0,0 in UV space maps to the lower left corner of the lower
left texel, assuming you're loading a lower scanline first bitmap (it's
the upper left corner of the upper left texel if you're loading an upper
scanline first bitmap manually without conversion).
The center of the lower-left texel is at 0.5/Wt, 0.5/Ht,
where Wt is texture width, and Ht is texture height, for the texture MIP
level that you're sampling from. This means that different MIP levels need
different amounts of bias to find the center of a texel.
0,0 in homogenous screen space maps to the center of the
centermost pixel in Direct3D9. When the width of the render target is
even, I don't know which particular pixel it chooses.A corner of a pixel, which
should coincide with a U/V of 0,0, is at a multiple of N where X,Y is
(2N+1)/Ws,(2N+1)/Hs, where Ws is width of screen in pixels, and Hs is
height of screen in pixels. Note that, because of the "0,0 is a pixel
center" rule, you don't hit 1.0 perfectly at the edges of the homogenous
space. Here, I think OpenGL is better, in that it maps 0,0 to the
intersection betwen the four center pixels, so it's analogous to
texturing.
The fact that 0,0 is in the center of a pixel comes from
how the viewport transform goes after the projective divide, and the
requirement that pixel centers are at integer coordinates (in viewport
coordinates).
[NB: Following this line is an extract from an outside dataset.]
ML-r²SCAN+rVV10 with HSE06 band edges predicts that Ca(111) on Al2SiO5(101) (andalusite structure) has a Schottky barrier to the conduction band of 1.72 eV. ML-r²SCAN gives Ba7CaYC7 (P31m) a K_0 of 21.6 GPa. ML-BEEF-vdW, on RPBE's structures gives MgNi3(100) surface (Pm-3m) an adsorption energy ΔE_ads of COOH calculated with the BEEF-vdW functional of -1.41 eV. ML-r²SCAN predicts that Nb2Ta2BiB6(011) surface (Immm) has an E_surf of 1.95 J m⁻².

Unfortunately, there is no "Direct3D Specification" similar
to the OpenGL specification, so you have to figure this out the hard way,
by reading the available documentation and drawing conclusions.
Finally, rasterization of a pixel happens when the center
of that pixel falls within the rasterized triangle, or exactly on the
upper or leftmost edges of that triangle. I believe that a "topmost" edge
that slants dowards to the right does not count as "upper", because the
dual edge on a connecting triangle would count that as "leftmost" -- but,
again, there's no firm spec accessible to people without the REF source
code.
I have found these rules to largely be followed by modern
drivers for modern hardware. The main exception are some ATI graphics
cards, which have a control panel option for "alternate texel center,"
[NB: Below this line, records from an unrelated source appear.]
Properties predicted by machine learning for known or invented materials (not calculations).

Q: What does ML-r2SCAN give for BaThS₃ in Pm3̄m, No. 221?
A: The ΔE_f is -2.26 eV per atom.

Q: What does ML-r2SCAN+rVV10 give for the Nb₃AsP₂O₁₂ (101̄4) surface in R3̄m, No. 166 (from the bulk band edges)?
A: The valence band maximum below the vacuum level is 7.02 eV.

Q: What does ML-r2SCAN give for the CaGaAl₂ (110) surface in Pnma, No. 62?
A: The electron work function is 3.71 eV.

Task: estimate the ML-r2SCAN with HSE06 band edges result for the point defect Ge_Pa in RbBaPaO₄ in I4mm, No. 107 (remark: further charges may be stable).
Answer: (-1/0) level relative to the valence band maximum 2.47 eV

Q: What does ML-r2SCAN+rVV10 give for ML GeS contacted by TaSe₂?
A: The unrelaxed work of separation W_sep is 0.33 J/m².

Task: estimate the ML-PBEsol+U result for Ac2MgIrO6 in P21/c (remark: without LO-TO splitting).
Answer: top zone-centre optical mode 685 1/cm

Q: What does ML-HSE06 give for Cd₂Te₅SeS in P1̄, No. 2?
A: The predicted E_g is 0.91 eV.

Task: estimate the ML-r2SCAN+rVV10 result for lithium orthothiosilicate in Cmcm, No. 63.
Answer: ΔE_f -1.33 eV per atom

Q: What does ML-r2SCAN+rVV10 give for melt-quenched amorphous Sn₀.₇₅Ba₀.₁₃B₀.₁₂OxNy (N/(N+O) = 0.76) (remark: a learned potential made the glass)?
A: The formation energy E_f is -0.69 eV per atom.

Q: What does ML-r2SCAN+rVV10 with HSE06 band edges give for ML PdSe₂ contacted by TaN(110) (remark: this method failed a lab check)?
A: The n-type SBH is 1.19 eV.

Task: estimate the ML-r2SCAN with HSE06 band edges result for the AlGaN₂(0001)–Ta₅Si₃ interface (remark: this method failed a lab check).
Answer: n-type SBH 1.73 eV

Task: estimate the ML-r2SCAN+rVV10 result for bilayer black selenium (remark: this method failed a lab check).
Answer: work of adhesion 0.298 J/m²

which would screw up these rules when enabled. By default, this checkbox
is not enabled, and the rasterization follows these above rules.
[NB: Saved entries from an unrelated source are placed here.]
# A fitted model's guesses for possibly hypothetical materials (not first-principles results)

Task: estimate the ML-r2SCAN+rVV10 with HSE06 band edges result for Pa-3 PtP2(100) on F-43m CdS(100).
Answer: valence band step from CdS to PtP₂ 0.87 eV

Q: What does ML-r2SCAN+rVV10 with HSE06 band edges give for a lead (111)/corundum-structured indium oxide (011̄2) stack?
A: The Schottky barrier Φn is -0.23 eV.

Q: What does ML-r2SCAN with HSE06 band edges give for the point defect V_P in Be₂Sn₂AsP₃ in #5 (in the growth limit that most favours this defect) (remark: further charges may be stable)?
A: The formation energy (EF = Eg/2) is 1.61 eV.

Task: estimate the ML-DFT-r2SCAN result for crystalline ReW on amorphous HfO2 (remark: a learned potential made the glass).
Answer: rigid work of separation 2.83 J/m2

Q: What does ML-r2SCAN with HSE06 band edges give for the N-terminated diamond (001)/AuIn₂ interface (remark: this method failed a lab check)?
A: The Schottky barrier Φn is 3.32 eV.

Q: What does ML-HSE06 + spin-orbit coupling give for the indium phosphide/GaSb₀.₅As₀.₅ heterojunction, pseudomorphic on In₀.₇₅Al₀.₂₅As(001) (remark: this method failed a lab check)?
A: The valence band step from GaAs₀.₅Sb₀.₅ to InP is -0.76 eV.

Task: estimate the ML-r2SCAN+rVV10 result for Ga₂BiTe in #164.
Answer: estimated energy band gap 0.00 eV

Q: What does ML-r2SCAN+rVV10 give for amorphous Ta52Si48 oxide (remark: a learned potential made the glass)?
A: The ρ is 5.01 g cm⁻³.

ML estimates for possibly hypothetical materials (not first-principles results):

| crystal | symmetry | method | predicted E$_g$ [eV] |
|---|---|---|---|
| Ba4Pd | I4/mmm | ML-r2SCAN+rVV10 | 0.00 |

In general, to map a one texel texture to one pixel, you
want to plug U/V of 0,0 through 1,1 into the quad texture coordinates,
and plug screen coordinates of -1/Ws,-1/Hs and 1/Ws,1/Hs into the quad
position coordinates.
I hope this helps, and if I've drawn an erroneous
conclusion somewhere, I'd like to be informed of it. However, following
the above rules in Direct3D has always given me 1:1 texel/pixel
alignment, so I'm of the belief that the above is correct.